69 N.E.2d 592 (Ind. 1946)
A judge failed to act on a filed case within 90 days. Relator filed for the judge to be banned from hearing the case, per statute. Respondent argued that the statute was “unconstitutional and void as a legislative interference with judicial functions insofar as it attempts to fix the time within which a court shall rule upon an issue submitted to it.” Evidence was heard by a regular judge and taken under advisement. The ruling had not been given within 90 days.
Relevant Statute – Judge must decide issue of law or fact within 90 days of filing. If he doesn’t, he’ll be barred from hearing the case and a special judge will be appointed.
Section 1 of Art. 3 of the Constitution of Indiana reads as follows: ‘The powers of the Government are divided into three separate departments; the Legislative, the Executive including the Administrative, and the Judicial; and no person, charged with official duties under one of these departments, shall exercise any of the functions of another, except as in this Constitution expressly provided.’
Whether a statute limiting the time in which a case must be decided on is an unconstitutional violation of separation of powers in the IN constitution.

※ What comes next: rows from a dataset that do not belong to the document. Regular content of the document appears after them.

Simulation summary

vdW-DF-cx predicts that Cd1 Mg4 O6 Zn1 [C2, No. 5] (remark: doubtful: it includes the strain energy of another functional's geometry) has a formation energy from the elements of -2.40 eV/atom. PBEsol predicts that Ge2 La3 Pd1 Pt1 [C2/c, No. 15] has a formation energy from the elements of -0.90 eV/atom. MACE-MPA-0 (machine-learned potential) gives C2 Hf2 N1 Ta1 [P3m1, No. 156] a formation energy from the elements of -1.15 eV/atom. r2SCAN predicts that Cu1 Ni8 [I4/mmm, No. 139] has a formation energy from the elements of 0.03 eV/atom. PBEsol gives Al4 Co1 Ni1 Pt4 [Amm2, No. 38] a formation energy from the elements of -0.76 eV/atom. HSE06 predicts that Hf6 In2 S1 [Fm-3m, No. 225] (remark: doubtful: it includes the strain energy of another functional's geometry) has a formation energy from the elements of -0.50 eV/atom. PET-OMat-S+D3(BJ) (machine-learned potential) gives a sheet of GeSSe [P21/c] (1 layer) a formation energy from the elements of -0.25 eV/atom. SevenNet-0 (machine-learned potential) gives In2 Ni4 Sr1 [I4/mcm, No. 140] a formation energy from the elements of -0.21 eV/atom. r2SCAN gives Au2 Ti1 Zn2 [Cmcm, No. 63] a formation energy from the elements of -0.30 eV/atom. r2SCAN predicts that Bi1 Ca1 I6 K1 [P312, No. 149] has a formation energy from the elements of -1.39 eV/atom. PBEsol predicts that Cd3 S2 Se2 Te2 Zn3 [Pm, No. 6] has a formation energy from the elements of -0.53 eV/atom. HSE06 predicts that In1 Sn2 Te4 [I-42d, No. 122] (remark: doubtful: it includes the strain energy of another functional's geometry) has a formation energy from the elements of -0.25 eV/atom. HSE06 gives Au1 Bi1 Sr1 [P-6m2, No. 187] (remark: doubtful: it includes the strain energy of another functional's geometry) a formation energy from the elements of -0.77 eV/atom. r2SCAN gives Cu1 Hf5 Zn4 [P4/mmm, No. 123] a formation energy from the elements of -0.20 eV/atom. LDA gives VCl<sub>3</sub> (vanadium(III) chloride) [P-31m, No. 162] (remark: doubtful: it includes the strain energy of another functional's geometry) a formation energy from the elements of -1.39 eV/atom. Experiment gives VCl3 (hexagonal, R-3) a formation enthalpy of -581.2 kJ/mol (298 K). PET-OMAD-S (machine-learned potential) gives Au1 Nb5 Pd4 [P4/mmm, No. 123] a formation energy from the elements of -0.29 eV/atom.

Calculated properties

According to r²SCAN, YSc3Cu4 (P4/mmm) has a unit-cell parameter a of 4.655 Å and a c-axis length of 6.603 Å.

According to LDA, Ta5Nb3C2N2 (P3m1) has a density of electronic states g(E) within roughly 0.4 eV on either side of the Fermi level of 0.381 states/eV per atom.

At the GGA-PBEsol level, a neutral H interstitial in InMnGaF6 (P312) (27-atom cell, from the pure elements) shows a defect formation enthalpy ΔH_f of 1.69 eV.

According to r2SCAN+rVV10, the point defect Al_Mn in orthorhombic MnMg2O3 (Immm) (1 of 6 replaced) (remark: doubtful: the moment doesn't fit the electron count, so bands are partly filled on this k-mesh) has a net spin magnetisation per cell of 4.17 μ_B and a maximum spin magnetic moment on a single atom of 4.283 μ_B.

According to GGA-PBEsol, the point defect V_Mn[0] in cubic PtFeMnTi (F-43m) (32-atom supercell) has a density of electronic states g(E) within roughly 0.4 eV on either side of the Fermi level of 0.737 states/eV per atom, a spin polarization ratio near the Fermi energy of 22.68 %, a net spin magnetisation per cell of 33.7 μ_B and a maximum spin magnetic moment on a single atom of 3.259 μ_B.

At the HSE12 level, cubic AlWTi2 (110) (Fm-3m) (slab thickness = 11.1 Å) shows a workfunction of 4.71 eV.

According to HSE06@PBE, tetragonal ZnCa2N2 (100) (I4/mmm) (slab thickness = 3.6 Å) has a computed minimum direct band gap of 1.253 eV. When bulk ZnCa2N2 (crystalline ZnCa2N2, I4/mmm) is measured, the smallest direct gap is 1.9 eV (powder).

According to SG4, the point defect V_Au[0] (site 2 of 5) in orthorhombic Au5Ta (Amm2) (36-atom supercell) has a density of electronic states g(E) within roughly 0.4 eV on either side of the Fermi level of 0.514 states/eV per atom.

At the LDA level, the point defect V_Sc[0] (15-fold site) in trigonal Sc10As3Se3 (P31m) (48-atom supercell) shows a density of electronic states g(E) within roughly 0.4 eV on either side of the Fermi level of 0.774 states/eV per atom.

At the PBEsol+DMFT level, Mg substituting for Ag in Y2CrAgC (P4/mmm) (1 in 6) shows a largest screened d-shell local moment in the paramagnetic phase of 2.549 μ_B and a max. d-shell μ_inst of 3.000 μ_B.

At the r²SCAN level, hexagonal CrKO2 (11-20) (P6_3/mmc) (slab thickness = 7.6 Å) (remark: not the ground state) shows a maximum spin magnetic moment on a single atom of 2.622 μ_B.

At the MACE-MPA-0 (machine-learned potential) level, cubic MnTa (110) (Pm-3m) (slab thickness = 10.7 Å) shows a surface energy σ of 2.51 J m⁻².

Computed values

Fe at the Σ9 symmetric tilt boundary with GB plane (114) and tilt axis [1$\bar{1}$0] in bcc Mo (0.84 nm² per solute atom) was studied in r²SCAN (remark: not checked against measurements), where its segregation energy to the free surface, referenced to a substitutional solute in bulk Mo, most favourable site on either fracture surface (negative favours segregation) equals -0.86 eV.

Within r²SCAN, Ru at the coincidence interface of Mo(110) with Ti-terminated TiN(111) (one solute atom per 0.98 nm², matched at 14:13 surface cells, rotated by 0.8°, TiN strained by 0.2% and -2.7%) (remark: not checked against measurements; an idealized interface, with no sites tried inside the TiN) is found to have a solute free-surface segregation energy, TiN fracture surface vs bulk Mo substitutional site (negative if favourable) of -0.36 eV.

DFT results

trigonal SrMgHg$_2$In$_2$ (P$\bar{3}$m1) was studied in WC, where its cell volume per atom equals 25.5 Å³ per atom.

Within MACE-MPA-0 (machine-learned potential), Ba3Sc2Cu2O5S2 (I4/mmm) (-1% biaxial strain in the (110) plane) is found to have a cell volume per atom of 16.8 Å³ per atom.

orthorhombic C$_5$H$_{12}$Cl$_2$N$_2$Pd (P2$_1$2$_1$2$_1$) (at a pressure of 1.5 GPa) was studied in r2SCAN+rVV10, where its cell volume per atom equals 8.9 Å³ per atom. Experiment gives C5H12Cl2N2Pd (P212121) at ambient pressure a volume of 10.13 Å³/atom (150 K, diffraction).

rhombohedral Ti$_2$Se$_3$ (R$\bar{3}$m) (+2% axial strain in the [11$\bar{2}$0] direction) was studied in BEEF-vdW, where its cell volume per atom equals 22.1 Å³ per atom.

Within HSE, Ta2PdSb3 (P-4m2) is found to have a cell volume per atom of 20.0 Å³ per atom.

cubic Cu$_9$Se$_8$ (Fm$\bar{3}$m) was studied in GGA-PBEsol, where its cell volume per atom equals 18.3 Å³ per atom.

orthorhombic BeMg$_2$SeTe$_2$ (Imm2) (biaxially strained by -2.4% in the (010) plane) was studied in PET-OMat-S (machine-learned potential), where its cell volume per atom equals 27.0 Å³ per atom.

tetragonal PbO$_2$ (I4/m) was studied in PET-MAD-S 1.6 (machine-learned potential), where its cell volume per atom equals 17.8 Å³ per atom. Measurements on PbO2 (P42/mnm) find a volume of 13.88 Å³/atom (diffraction).

Within MACE-MPA-0 (machine-learned potential), CoCr$_2$O$_4$ spinel (remark: not the ground state) is found to have a cell volume per atom of 10.7 Å³ per atom. Measurements on it find a volume of 10.34 Å³/atom (diffraction).

Within r²SCAN, monoclinic Sr$_2$YScAg$_4$Zn$_4$ (C2/m) is found to have a cell volume per atom of 22.8 Å³ per atom.

tetragonal NaAu$_3$ZrTe$_4$ (P$\bar{4}$2m) (biaxially strained by -1.2% in the (100) plane) was studied in GGA-PBEsol, where its cell volume per atom equals 29.3 Å³ per atom.

Within r2SCAN+D3(BJ)-ATM, triclinic C$_8$H$_{10}$INO (P$\bar{1}$) is found to have a cell volume per atom of 10.3 Å³ per atom.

The power of the judiciary is entirely vested in the judicial branch, except where it is specifically lodged elsewhere. Any act that hampers the courts’ ability to discharge their judicial duties is therefore null and void. Other cases limiting the time for decisions or requiring the order in which cases will be heard have been held unconstitutional. The court in this case had a back log of cases. It should be within the power of the court to determine the order and timing of their cases if their business is to be expedited.
The court does not acquire its judicial power from the legislature, even if the legislature created the Superior Court of Marion County. The legislature may create courts, but it does not confer and destroy judicial power.